# What the task asks:
List every year written as a four-digit number in the Richard Welland interview, in order of appearance.

===== Excerpt =====

RICHARD WELLAND INTERVIEW: RIDING OUT THE STORM

Despite it being a quiet time in the aftermarket, Richard Welland is in a positive mood.

 

He has every right to be. WAIglobal got through 2020 better than many, thanks in no small part to an early decision to sell sanitiser packs. 

 

Meanwhile, he recently achieved a personal goal when he became elected to take the next two-year presidency of the IAAF, a trade body he has been involved with his whole career. 

 

He isn’t blind to what is happening to the vehicle parc though. Rotating electrics are more reliable than ever, and thanks to the combined motor-generator units in use over a lot of newer vehicles, are fewer in number as well. As such, he has begun to eye up new markets, with ATVs such as parts for quads, beach buggys and even lawnmowers coming into range. 

 

However, even if the firm takes a high percentage of the mower market, it doesn’t hide the fact that the parc is moving towards electromobility, although Welland doesn’t expect the switch to happen overnight. “We’re talking years out”, he said. “The number of electric vehicles is still very small, even on hybrids but it will keep escalating and we have to keep eyes on it and look at what that we could bring to market which complement our existing range”.

Richard Welland

 

These new products ‘could be anything, from cables to battery technology to sensors’ according to Welland, who added that the Far East factories that the firm has established relationships with can produce whatever is required in the field of electronics.  

 

Sovereign change

 

Welland himself is no stranger to change. A decade ago he was Director of Sovereign Rotating Machines, a domestic company that remanufactured starters and alternators that employed 140 people at its height. 

 

In 2011 a third of Sovereign was sold to Florida-based WAIglobal, in a deal Welland at the time described as ‘not a marketing thing, it is a genuine partnership’. At that date, Sovereign had already started to stock some new-in-box products, but access to WAI’s catalogues and contacts meant that the firm could move this percentage to 50 percent. 

 

A further deal followed in 2015, where the remainder of the company was sold to WAI, and the Sovereign name was dropped entirely.

===== Given data =====

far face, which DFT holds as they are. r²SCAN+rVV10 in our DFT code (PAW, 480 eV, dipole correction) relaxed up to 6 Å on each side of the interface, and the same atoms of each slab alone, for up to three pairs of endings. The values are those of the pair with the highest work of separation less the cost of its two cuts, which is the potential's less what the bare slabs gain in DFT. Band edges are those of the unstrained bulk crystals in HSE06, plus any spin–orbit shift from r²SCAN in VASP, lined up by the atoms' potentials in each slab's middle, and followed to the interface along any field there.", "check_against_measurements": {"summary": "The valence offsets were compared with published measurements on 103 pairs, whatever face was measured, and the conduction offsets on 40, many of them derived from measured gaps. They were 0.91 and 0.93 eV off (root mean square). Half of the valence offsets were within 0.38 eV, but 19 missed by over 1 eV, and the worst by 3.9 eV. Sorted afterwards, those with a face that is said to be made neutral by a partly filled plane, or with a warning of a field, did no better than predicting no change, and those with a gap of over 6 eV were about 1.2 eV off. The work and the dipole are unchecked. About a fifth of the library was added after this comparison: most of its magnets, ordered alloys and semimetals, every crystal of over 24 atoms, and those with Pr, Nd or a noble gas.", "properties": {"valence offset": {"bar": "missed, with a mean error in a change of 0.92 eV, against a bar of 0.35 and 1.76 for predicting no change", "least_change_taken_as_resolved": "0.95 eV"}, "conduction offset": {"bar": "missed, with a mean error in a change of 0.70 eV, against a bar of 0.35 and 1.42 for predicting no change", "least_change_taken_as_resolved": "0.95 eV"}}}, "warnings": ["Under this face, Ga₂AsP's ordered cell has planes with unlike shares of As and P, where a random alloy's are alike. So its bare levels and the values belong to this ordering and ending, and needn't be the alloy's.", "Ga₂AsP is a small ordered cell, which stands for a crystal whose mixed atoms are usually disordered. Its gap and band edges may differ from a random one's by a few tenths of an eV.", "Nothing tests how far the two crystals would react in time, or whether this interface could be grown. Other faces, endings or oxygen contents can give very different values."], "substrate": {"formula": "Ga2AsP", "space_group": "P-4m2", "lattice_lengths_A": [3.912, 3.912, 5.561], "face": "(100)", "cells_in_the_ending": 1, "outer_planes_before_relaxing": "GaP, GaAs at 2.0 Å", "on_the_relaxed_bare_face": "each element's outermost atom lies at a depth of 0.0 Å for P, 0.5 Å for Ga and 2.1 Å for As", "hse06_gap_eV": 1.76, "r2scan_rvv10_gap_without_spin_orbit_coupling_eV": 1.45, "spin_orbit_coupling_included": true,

=====
===== Given data =====

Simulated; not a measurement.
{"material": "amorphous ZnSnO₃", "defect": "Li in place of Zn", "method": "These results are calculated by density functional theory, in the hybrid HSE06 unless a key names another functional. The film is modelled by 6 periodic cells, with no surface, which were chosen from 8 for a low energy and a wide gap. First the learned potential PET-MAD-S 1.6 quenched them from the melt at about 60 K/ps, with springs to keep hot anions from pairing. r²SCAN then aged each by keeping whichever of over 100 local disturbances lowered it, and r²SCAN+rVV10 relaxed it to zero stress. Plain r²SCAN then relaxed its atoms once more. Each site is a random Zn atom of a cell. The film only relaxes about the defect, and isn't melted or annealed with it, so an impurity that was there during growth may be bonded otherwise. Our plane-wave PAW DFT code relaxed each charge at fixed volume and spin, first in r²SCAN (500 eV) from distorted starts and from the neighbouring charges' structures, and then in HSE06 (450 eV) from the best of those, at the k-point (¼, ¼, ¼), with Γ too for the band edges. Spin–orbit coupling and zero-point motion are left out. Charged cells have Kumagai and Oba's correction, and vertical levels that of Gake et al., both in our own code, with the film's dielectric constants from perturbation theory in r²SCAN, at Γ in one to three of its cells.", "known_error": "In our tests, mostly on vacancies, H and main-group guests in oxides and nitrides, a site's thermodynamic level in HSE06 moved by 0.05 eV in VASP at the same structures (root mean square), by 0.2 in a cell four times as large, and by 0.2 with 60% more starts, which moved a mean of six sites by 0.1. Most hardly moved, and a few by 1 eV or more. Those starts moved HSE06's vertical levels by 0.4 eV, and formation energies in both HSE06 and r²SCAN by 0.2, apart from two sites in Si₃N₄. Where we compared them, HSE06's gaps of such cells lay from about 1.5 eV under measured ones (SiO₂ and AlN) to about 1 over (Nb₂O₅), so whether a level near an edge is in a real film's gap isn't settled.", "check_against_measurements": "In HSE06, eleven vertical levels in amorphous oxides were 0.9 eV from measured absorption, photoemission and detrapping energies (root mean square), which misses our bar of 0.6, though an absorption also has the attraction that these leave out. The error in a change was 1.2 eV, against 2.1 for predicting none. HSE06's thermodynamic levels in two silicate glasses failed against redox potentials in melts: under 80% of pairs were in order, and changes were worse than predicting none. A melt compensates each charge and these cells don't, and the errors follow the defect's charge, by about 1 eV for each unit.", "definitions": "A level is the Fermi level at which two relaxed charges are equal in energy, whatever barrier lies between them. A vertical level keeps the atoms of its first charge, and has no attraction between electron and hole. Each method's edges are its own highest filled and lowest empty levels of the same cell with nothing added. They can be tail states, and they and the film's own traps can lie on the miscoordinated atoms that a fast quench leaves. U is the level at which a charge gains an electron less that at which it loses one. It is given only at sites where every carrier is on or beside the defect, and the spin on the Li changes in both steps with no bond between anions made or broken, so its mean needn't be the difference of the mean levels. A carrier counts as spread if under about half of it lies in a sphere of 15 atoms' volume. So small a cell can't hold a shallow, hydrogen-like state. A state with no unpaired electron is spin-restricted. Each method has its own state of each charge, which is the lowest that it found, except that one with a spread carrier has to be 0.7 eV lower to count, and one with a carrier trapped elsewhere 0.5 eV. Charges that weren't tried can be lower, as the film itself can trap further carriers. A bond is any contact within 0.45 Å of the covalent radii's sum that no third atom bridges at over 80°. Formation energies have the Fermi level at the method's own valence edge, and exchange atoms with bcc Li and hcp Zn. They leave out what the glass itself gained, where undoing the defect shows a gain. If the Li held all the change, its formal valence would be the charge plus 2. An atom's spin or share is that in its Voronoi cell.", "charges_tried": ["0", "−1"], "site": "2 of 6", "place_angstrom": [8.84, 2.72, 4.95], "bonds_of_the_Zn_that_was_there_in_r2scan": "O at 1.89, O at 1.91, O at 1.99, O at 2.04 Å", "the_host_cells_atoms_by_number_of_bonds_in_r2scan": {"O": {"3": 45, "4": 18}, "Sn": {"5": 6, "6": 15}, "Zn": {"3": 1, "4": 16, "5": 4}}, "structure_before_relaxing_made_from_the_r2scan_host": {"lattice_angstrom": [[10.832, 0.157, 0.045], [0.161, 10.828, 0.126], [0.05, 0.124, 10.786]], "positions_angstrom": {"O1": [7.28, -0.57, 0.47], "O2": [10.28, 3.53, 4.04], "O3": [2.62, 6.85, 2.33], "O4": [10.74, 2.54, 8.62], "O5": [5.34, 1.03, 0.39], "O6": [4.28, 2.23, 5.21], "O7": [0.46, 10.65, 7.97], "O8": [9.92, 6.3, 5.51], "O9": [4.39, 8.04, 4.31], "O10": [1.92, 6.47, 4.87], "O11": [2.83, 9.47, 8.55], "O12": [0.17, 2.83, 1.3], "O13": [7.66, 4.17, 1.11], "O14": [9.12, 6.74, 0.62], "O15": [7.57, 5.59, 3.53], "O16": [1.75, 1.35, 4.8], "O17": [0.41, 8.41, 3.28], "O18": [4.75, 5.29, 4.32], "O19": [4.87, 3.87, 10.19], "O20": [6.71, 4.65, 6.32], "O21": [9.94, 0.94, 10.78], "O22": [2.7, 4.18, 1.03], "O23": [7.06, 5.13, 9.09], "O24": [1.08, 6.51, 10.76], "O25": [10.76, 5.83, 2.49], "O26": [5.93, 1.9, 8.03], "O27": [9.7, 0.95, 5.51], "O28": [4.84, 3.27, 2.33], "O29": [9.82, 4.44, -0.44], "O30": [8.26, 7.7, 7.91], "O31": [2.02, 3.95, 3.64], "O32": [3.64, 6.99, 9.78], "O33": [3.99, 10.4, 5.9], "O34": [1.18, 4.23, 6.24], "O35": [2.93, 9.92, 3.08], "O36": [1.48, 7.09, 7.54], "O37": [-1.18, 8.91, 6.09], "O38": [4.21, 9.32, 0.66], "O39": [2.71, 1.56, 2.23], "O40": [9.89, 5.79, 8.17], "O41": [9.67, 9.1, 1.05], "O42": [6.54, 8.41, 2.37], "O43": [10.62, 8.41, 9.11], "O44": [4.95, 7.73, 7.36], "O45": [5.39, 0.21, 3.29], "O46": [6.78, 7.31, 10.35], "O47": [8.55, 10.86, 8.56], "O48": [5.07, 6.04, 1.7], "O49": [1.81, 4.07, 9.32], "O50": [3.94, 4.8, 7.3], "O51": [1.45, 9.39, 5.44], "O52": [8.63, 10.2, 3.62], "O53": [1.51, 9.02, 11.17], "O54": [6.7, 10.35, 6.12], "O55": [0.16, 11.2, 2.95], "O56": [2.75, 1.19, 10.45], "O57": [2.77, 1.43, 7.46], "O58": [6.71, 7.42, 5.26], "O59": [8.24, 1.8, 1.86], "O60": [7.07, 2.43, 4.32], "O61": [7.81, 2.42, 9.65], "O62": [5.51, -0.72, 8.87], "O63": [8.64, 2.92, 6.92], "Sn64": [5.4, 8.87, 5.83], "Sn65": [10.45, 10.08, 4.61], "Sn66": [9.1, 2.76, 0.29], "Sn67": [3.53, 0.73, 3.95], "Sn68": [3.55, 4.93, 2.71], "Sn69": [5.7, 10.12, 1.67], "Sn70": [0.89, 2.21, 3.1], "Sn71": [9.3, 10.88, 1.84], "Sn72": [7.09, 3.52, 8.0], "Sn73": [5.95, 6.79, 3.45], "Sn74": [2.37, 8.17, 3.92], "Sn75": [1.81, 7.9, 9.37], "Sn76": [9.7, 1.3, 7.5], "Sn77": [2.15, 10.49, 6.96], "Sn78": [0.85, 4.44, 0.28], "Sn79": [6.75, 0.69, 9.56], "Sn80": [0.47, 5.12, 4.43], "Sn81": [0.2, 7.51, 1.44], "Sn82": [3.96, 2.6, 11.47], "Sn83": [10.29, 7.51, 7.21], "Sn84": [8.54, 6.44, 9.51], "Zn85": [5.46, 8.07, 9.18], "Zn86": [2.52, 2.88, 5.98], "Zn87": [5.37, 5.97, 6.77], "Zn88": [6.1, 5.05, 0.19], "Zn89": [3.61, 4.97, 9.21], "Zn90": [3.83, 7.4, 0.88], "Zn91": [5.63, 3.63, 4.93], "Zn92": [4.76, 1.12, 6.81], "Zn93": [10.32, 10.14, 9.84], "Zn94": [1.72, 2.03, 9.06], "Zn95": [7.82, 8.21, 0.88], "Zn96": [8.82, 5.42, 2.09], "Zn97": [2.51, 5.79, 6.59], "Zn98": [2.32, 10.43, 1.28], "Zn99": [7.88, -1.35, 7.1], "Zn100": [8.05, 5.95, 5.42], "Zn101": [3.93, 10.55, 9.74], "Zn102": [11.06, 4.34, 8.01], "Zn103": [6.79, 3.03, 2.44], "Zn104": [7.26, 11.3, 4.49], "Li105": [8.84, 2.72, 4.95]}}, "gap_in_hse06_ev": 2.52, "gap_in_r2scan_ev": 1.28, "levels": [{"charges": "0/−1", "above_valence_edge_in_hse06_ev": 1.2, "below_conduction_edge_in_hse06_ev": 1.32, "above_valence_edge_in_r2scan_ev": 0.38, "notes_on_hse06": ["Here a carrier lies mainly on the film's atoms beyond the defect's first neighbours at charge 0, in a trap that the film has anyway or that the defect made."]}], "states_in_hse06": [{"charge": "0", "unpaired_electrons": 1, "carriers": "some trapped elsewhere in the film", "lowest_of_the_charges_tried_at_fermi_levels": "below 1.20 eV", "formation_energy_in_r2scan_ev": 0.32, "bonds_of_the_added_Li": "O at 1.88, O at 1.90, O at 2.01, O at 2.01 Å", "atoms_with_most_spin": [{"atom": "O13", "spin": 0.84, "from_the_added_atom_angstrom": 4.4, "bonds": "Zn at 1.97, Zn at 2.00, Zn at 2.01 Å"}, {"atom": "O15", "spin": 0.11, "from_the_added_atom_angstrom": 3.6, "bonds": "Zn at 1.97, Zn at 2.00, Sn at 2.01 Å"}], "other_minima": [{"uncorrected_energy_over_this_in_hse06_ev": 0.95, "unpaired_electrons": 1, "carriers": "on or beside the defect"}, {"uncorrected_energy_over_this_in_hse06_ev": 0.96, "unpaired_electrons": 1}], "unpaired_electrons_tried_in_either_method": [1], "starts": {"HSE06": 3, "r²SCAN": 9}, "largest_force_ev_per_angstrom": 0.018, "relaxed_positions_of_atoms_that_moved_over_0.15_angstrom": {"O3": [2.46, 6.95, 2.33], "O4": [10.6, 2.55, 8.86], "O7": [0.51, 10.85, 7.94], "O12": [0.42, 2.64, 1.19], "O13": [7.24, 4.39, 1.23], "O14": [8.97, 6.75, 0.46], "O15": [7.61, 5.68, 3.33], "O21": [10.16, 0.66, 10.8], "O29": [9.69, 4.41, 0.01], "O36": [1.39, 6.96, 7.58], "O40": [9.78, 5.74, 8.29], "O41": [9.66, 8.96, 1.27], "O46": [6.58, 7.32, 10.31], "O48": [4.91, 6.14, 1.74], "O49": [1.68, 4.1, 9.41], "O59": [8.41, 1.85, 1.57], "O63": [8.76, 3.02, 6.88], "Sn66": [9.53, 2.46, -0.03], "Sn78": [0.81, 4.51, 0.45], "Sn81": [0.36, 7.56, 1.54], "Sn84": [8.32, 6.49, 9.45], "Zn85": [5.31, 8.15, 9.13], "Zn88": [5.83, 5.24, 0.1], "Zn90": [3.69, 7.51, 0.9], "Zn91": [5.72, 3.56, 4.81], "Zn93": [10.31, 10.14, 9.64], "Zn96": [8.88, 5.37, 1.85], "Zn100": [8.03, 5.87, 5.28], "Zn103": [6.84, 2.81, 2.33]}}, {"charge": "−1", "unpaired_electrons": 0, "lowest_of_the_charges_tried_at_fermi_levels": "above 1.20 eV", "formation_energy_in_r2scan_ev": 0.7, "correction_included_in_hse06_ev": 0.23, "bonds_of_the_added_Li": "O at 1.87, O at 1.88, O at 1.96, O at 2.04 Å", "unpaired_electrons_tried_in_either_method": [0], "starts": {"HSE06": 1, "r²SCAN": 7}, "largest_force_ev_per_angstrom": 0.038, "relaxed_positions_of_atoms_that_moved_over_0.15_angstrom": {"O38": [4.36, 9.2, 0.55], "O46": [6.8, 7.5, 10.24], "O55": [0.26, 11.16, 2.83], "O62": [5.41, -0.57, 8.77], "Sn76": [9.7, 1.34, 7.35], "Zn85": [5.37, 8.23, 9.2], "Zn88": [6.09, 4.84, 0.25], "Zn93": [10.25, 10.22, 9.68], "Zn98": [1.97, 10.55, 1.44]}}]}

=====

# Answer below:
2020, 2011, 2015